Readers of this blog are likely familiar with the Telephone Consumer Protection Act (“TPCA”), the law that prohibits certain types of calls using an automatic telephone dialing system or prerecorded message. The plaintiffs’ bar has filed numerous class actions seeking statutory damages under the TCPA.  Businesses facing these actions should be alert for opportunities to defend themselves by invoking the TCPA’s exception from liability for calls made with the “prior express consent” of the recipient.  A recent decision, Balthazor v. Central Credit Services, Inc., No. 10-cv-62435 (S.D. Fla.), illustrates how this exception can be used to defeat class certification in TCPA class actions.

The facts of Balthazor follow a common pattern of TCPA and Fair Debt Collection Practices Act (“FDCPA”) litigation. The plaintiff alleges that she received a prerecorded message from a collection agency on her cell phone, in violation of both statutes. (This plaintiff is no stranger to TCPA/FDCPA litigation; she has been the named plaintiff in at least thirteen such suits, and at her deposition in this case noted that she asks her lawyer to listen to all of her voicemails to identify additional possible cases.) Although admitting she may have disclosed her cell phone number to the original creditor at some point, she denies that she consented to such calls. After the FDCPA claims fell out of the case, the plaintiff moved to certify a class of all Florida residents who received calls such as these without their consent.

The defendants opposed class certification on a variety of grounds. The one that resonated with the court was the fact that whether members of the putative class had consented to receiving the challenged calls was an individualized question. The plaintiff had argued that because the burden of proving consent at trial would fall on the defendants, the defendants’ failure to submit evidence at the class certification stage regarding which putative class members had consented meant that the issue of consent was a red herring.  But as the court pointed out, regardless of who ultimately will bear the burden of proof at trial, “at the class certification stage, the burden is on the Plaintiff to establish the Rule 23 factors,” and the defendants had adequately shown that consent would be an individualized issue at trial.

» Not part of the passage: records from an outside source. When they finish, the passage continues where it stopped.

Estimates, from a fitted model

Columns: ML-estimated Debye temperature [kelvin]; ML-estimated highest Γ-point phonon frequency [cm⁻¹]; ML-estimated rigidity modulus [gigapascals]
BiRh$_{2}$ | 220 216 46
Be$_{13}$Hf$_{0.75}$Eu$_{0.25}$ (Fm$\bar{3}$c, No. 226) | 830 906 130
Nd$_{2}$Mg$_{2}$O (Cmmm, No. 65) | 300 326 35
Nb$_{3}$Sb$_{2}$Cd | 290 266 63
MgSnPd$_{2}$ | 250 250 37
K3Cs8S6 | 130 194 6.6
Ti$_{3}$Si$_{0.2}$Ga$_{0.8}$ | 430 352 60
Ta$_{0.86}$Fe$_{0.14}$ | 270 225 80
Cr3Pt2C | 370 525 100
MnRhTe3 | 210 209 30
Ce$_{2}$C$_{2}$Cl | 280 920 37
SmBi$_{2}$Te$_{4}$ | 170 142 20
LaPdAs$_{2}$ | 270 201 39
CaSr2As2 | 240 191 22
YFePO | 420 552 63
Mn$_{0.78}$Co$_{0.22}$S | 280 337 23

Surrogate-model predictions for possibly hypothetical materials (not first-principles results):

When Al6Zn6RhAu2 in P-6m2 is calculated with ML-r2SCAN meta-GGA, the density is 7.57 g/cm³.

A fitted model's guesses for materials that may not exist (not calculations).

Calculations on C6H15FN2O4 in P2_1, no. 4 with ML-r2SCAN+rVV10 shifted to the HSE06 gap yield a photon energy at which the direct absorption coefficient reaches 10 μm⁻¹ of 8.06 eV.
With ML-r2SCAN+rVV10, we obtain for C12H10GeN8 in P-1, no. 2 a cohesive energy (E_coh) of 5.02 eV atom⁻¹.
Learned estimates of DFT results for real and hypothetical materials (not simulated directly):

[ML-r²SCAN+rVV10] bilayer TiOS (remark: this method failed a lab check): work of separation W_sep = 0.318 J/m2
[ML-r²SCAN+rVV10] stack of two NaWPO3F(OH) monolayers (remark: this method failed a lab check): work of separation W_sep = 0.514 J/m2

1. CsK2AuO2 (Pnma), neutral O vacancy, O-rich: ML-DFT (r2SCAN) defect formation energy 3.34 eV
2. BaFe2GeSe6 (P32), neutral Fe vacancy, Fe-rich: ML-r2SCAN+rVV10 defect formation energy 1.98 eV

crystal; theory; remark; electron barrier [eV]
trigonal BaMg2Bi2 (0001) with a cubic NiSi2 (111) overlayer; ML-r2SCAN+rVV10 with HSE06 band edges; this method failed a lab check; 0.50
monoclinic BiVO4 (010) with a cubic Ir2P (100) overlayer; ML-r2SCAN+rVV10 with HSE06 band edges; this method failed a lab check; 0.64
tetragonal Zr3GeO8 (101) with an orthorhombic Co2Si (101) overlayer, lattice match 2; ML-r2SCAN+rVV10 with HSE06 band edges; this method failed a lab check; 2.02
SiO2 (101) (I-42d) with a cubic LuS (100) overlayer; ML-r2SCAN+rVV10 with HSE06 band edges; this method failed a lab check; 2.42
rhombohedral Sr3P2O8 (0001) with an orthorhombic NiGe (101) overlayer; ML-r2SCAN+rVV10 with HSE06 band edges; this method failed a lab check; 4.48
cubic Li2O (111) with an orthorhombic Ag3Sn (001) overlayer; ML-r2SCAN+rVV10 with HSE06 band edges; this method failed a lab check; 4.51
triclinic HfZrO4 (001) [baddeleyite (001)] with a rhombohedral PtCoO2 (0001) overlayer; ML-r2SCAN+rVV10 with HSE06 band edges; this method failed a lab check; 2.11
SiO2 (001) (P4_12_12) with a cubic NbIr3 (100) overlayer; ML-r2SCAN+rVV10 with HSE06 band edges; this method failed a lab check; 3.40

CdSe0.375Te0.625/Hg0.4375Mg0.5625Te on CdTe(001) by ML-HSE06 with spin–orbit coupling → estimated first layer's gap 1.0 eV
Zn4Ta6N12S (space group I-43m), (100) surface by ML-r2SCAN → tensile surface stress averaged over directions 1.3 N/m
Cs3Ag3Ta2S8 (space group C2, No. 5) by ML-r2SCAN+rVV10 shifted to the HSE06 gap → birefringence at 589 nm 0.10
Ca6HfMg6AlIn4 (space group P-6, No. 174) by ML-r2SCAN → lowest plasmon 11 eV
Sr8AlGa7 (space group Cmcm, No. 63) by ML-r2SCAN → interband ε2 (2 eV) 15
CaNi3Te6Ru9Au6 (space group P4/mmm, No. 123) by ML-r2SCAN → interband ε2 (1.5 eV) 28
Rb3Mn2V6F26 (space group Ibam, No. 72), T = 300 K by ML-r2SCAN+U → lattice thermal conductivity in 100 nm grains 1.0 W/(m K)
Y2MgIr4Sb3 (space group R32, No. 155) by ML-r2SCAN → daylight through a 10 nm film 29 %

Neural-network predictions for real and hypothetical materials:

## triclinic CdMnO₃ (P1̄)
ML-r²SCAN+U shifted to the HSE06 gap results
refractive index at long wavelengths: 2.39

## trigonal AcH₂I (P3̄m1)
ML-r²SCAN+rVV10 shifted to the HSE06 gap results
refractive index at long wavelengths: 2.16

## rhombohedral F₁₀IrZnZr (R3̄)
ML-r²SCAN shifted to the HSE06 gap results
refractive index at long wavelengths: 1.60

## monoclinic Ag₂As₂Cs₃K (Pm)
ML-r²SCAN+rVV10 shifted to the HSE06 gap results
refractive index at long wavelengths: 2.58

## triclinic F₇FeZr (P1̄)
ML-r²SCAN+U shifted to the HSE06 gap results
refractive index at long wavelengths: 1.548

## AlRuF6 (R-3)
ML-r²SCAN shifted to the HSE06 gap results
refractive index at long wavelengths: 1.576

## orthorhombic Bi₂Br₆Cs₂F₃Rb (P2₁2₁2₁)
ML-r²SCAN+rVV10 shifted to the HSE06 gap results
refractive index at long wavelengths: 1.90

## orthorhombic AsCa₂HgP (Cmc2₁)
ML-r²SCAN+rVV10 shifted to the HSE06 gap results
refractive index at long wavelengths: 3.18

## Sr2ErCu2GaO7 (Ima2)
ML-r²SCAN shifted to the HSE06 gap results
refractive index at long wavelengths: 2.11

## monoclinic zinc metavanadate (C2/m)
ML-r²SCAN+U shifted to the HSE06 gap results
refractive index at long wavelengths: 2.29

## triclinic C₈H₆BrN₃O (P1̄)
ML-r²SCAN+rVV10 shifted to the HSE06 gap results
refractive index at long wavelengths: 1.84

## MnMo2O4 (Fd-3m)
ML-r²SCAN+U shifted to the HSE06 gap results
refractive index at long wavelengths: 2.28

## hexagonal NiO₃Si (P6₃/mmc)
ML-r²SCAN+U shifted to the HSE06 gap results
refractive index at long wavelengths: 1.78

## monoclinic Cs₅In₃S₇ (C2/m)
ML-r²SCAN+rVV10 shifted to the HSE06 gap results
refractive index at long wavelengths: 2.00

## triclinic BiF₁₀Nb (P1̄)
ML-r²SCAN+rVV10 shifted to the HSE06 gap results
refractive index at long wavelengths: 1.60

## KCuIr2S4 (P-3m1)
ML-r²SCAN+rVV10 shifted to the HSE06 gap results
refractive index at long wavelengths: 2.93

## ZnGe5NH3I4 (P-1)
ML-r²SCAN+rVV10 shifted to the HSE06 gap results
refractive index at long wavelengths: 2.59

## orthorhombic rubidium uranate (Pbam)
ML-r²SCAN shifted to the HSE06 gap results
refractive index at long wavelengths: 1.86

## monoclinic Er₂O₁₀Si₃Sr (P2₁/m)
ML-r²SCAN shifted to the HSE06 gap results
refractive index at long wavelengths: 1.69

## orthorhombic F₄PdRb₂ (Pnma)
ML-r²SCAN shifted to the HSE06 gap results
refractive index at long wavelengths: 1.527

## trigonal Br₄I₂Mo₃ (P3m1)
ML-r²SCAN+rVV10 shifted to the HSE06 gap results
refractive index at long wavelengths: 2.49

## monoclinic LiNa₂Sc₃Se₆ (C2/m)
ML-r²SCAN shifted to the HSE06 gap results
refractive index at long wavelengths: 2.52

## triclinic Au₂Cs₂S₁₀Sb₂Y₃ (P1̄)
ML-r²SCAN+rVV10 shifted to the HSE06 gap results
refractive index at long wavelengths: 2.55

## K2SrSi2O5(CO3) (P6322)
ML-r²SCAN shifted to the HSE06 gap results
refractive index at long wavelengths: 1.551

The Court also rejected the plaintiff’s challenge to a prior FCC Declaratory Ruling regarding prior express consent.  In 2008, the FCC concluded that a consumer who provides a phone number to an original creditor consents to receiving autodialed and prerecorded calls at that number. See In re Rules & Regs. Implementing the Tel. Consumer Protection Act of 1991, 23 F.C.C. Rcd. 559, CG Docket No. 02-278 (pdf) (F.C.C. Jan. 4, 2008).  The plaintiff had argued that this ruling “impermissibly amends the TCPA” and was not entitled to Chevron deference.  The district court declined to consider the argument, holding (as have a number of other courts) that this sort of challenge to an FCC Declaratory Ruling must be brought in an appeal of that ruling, not in a separate lawsuit in which the ruling happens to be applied.

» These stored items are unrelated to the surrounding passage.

LaInO3/KNbO3 heterojunction on SrHfO3(001) by an ML model of a dielectric-dependent hybrid+SOC (remark: this method failed a lab check) -> electron barrier from the first layer into the second -1.99 eV
Sr4Ag3Ge [Pmm2] by ML-DFT (r2SCAN) -> energy of formation -0.36 eV per atom
Pb (001) on a CaTiO3 (001) (orthorhombic perovskite structure) substrate by ML-r²SCAN+rVV10 (remark: this method failed a lab check) -> work of separation 0.45 J/m²
CoPt2 [P63/mmc], (21-30) surface by ML-DFT (r2SCAN) -> work function 5.12 eV
In0.125Al0.875As/Al0.5625Ga0.4375As0.75P0.25 heterojunction on GaAs(001) by ML-HSE06+SOC (remark: this method failed a lab check) -> hole barrier from the first layer into the second -0.03 eV
tetragonal Al2AsBi [P-4m2, no. 115], temperature: 300 by ML-r²SCAN+rVV10 -> mean lattice thermal conductivity with one isotope of each element at 300 K by the Boltzmann equation in r2SCAN 29.4 W/(m K)
monoclinic Lu3Mn5Ni [C2, no. 5] by ML-DFT (r2SCAN) -> resistivity at 300 K 117 μΩ cm
rhombohedral Bi [R-3m, no. 166], Al at infinite dilution by ML-r²SCAN+rVV10 -> heat of solution from its element 0.83 eV
orthorhombic CuSe4Sn2Sr [Cmcm, no. 63] by ML-r²SCAN+rVV10 -> predicted band gap 0.00 eV
Ba4Co3O8Cl2 [I4/mmm], at 300 K by ML-r²SCAN+U+rVV10 -> isotopically pure lattice thermal conductivity 3.3 W/(m K)
tetragonal H7Na3Os [P4_2/mnm, no. 136] by ML-DFT (r2SCAN) -> mean electron mass 0.78 electron masses
Ti7In5 [C2/m] by ML-DFT (r2SCAN) -> energy of formation -0.20 eV per atom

Machine-learning estimates for known or invented materials (not first-principles results):

- C16H16HgN2O8Mo2 (space group P-1): ML-r2SCAN+rVV10 CBM effective mass 8.5 m_e
- C10H12Cl4AgRu2 (space group P-1): ML-r2SCAN+rVV10 CBM effective mass 14.6 m_e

Balthazar is a reminder to defendants in TCPA class actions that consent often can be an individualized issue that precludes class certification, so long as the defendant can demonstrate how at least some putative class members would have consented. The decision also stands as a counter-point to the Ninth Circuit’s recent decision in Meyer v Portfolio Recovery Associates, LLC (pdf) (previously discussed here and here), which rejected a similar argument that individualized issues of consent precluded class certification.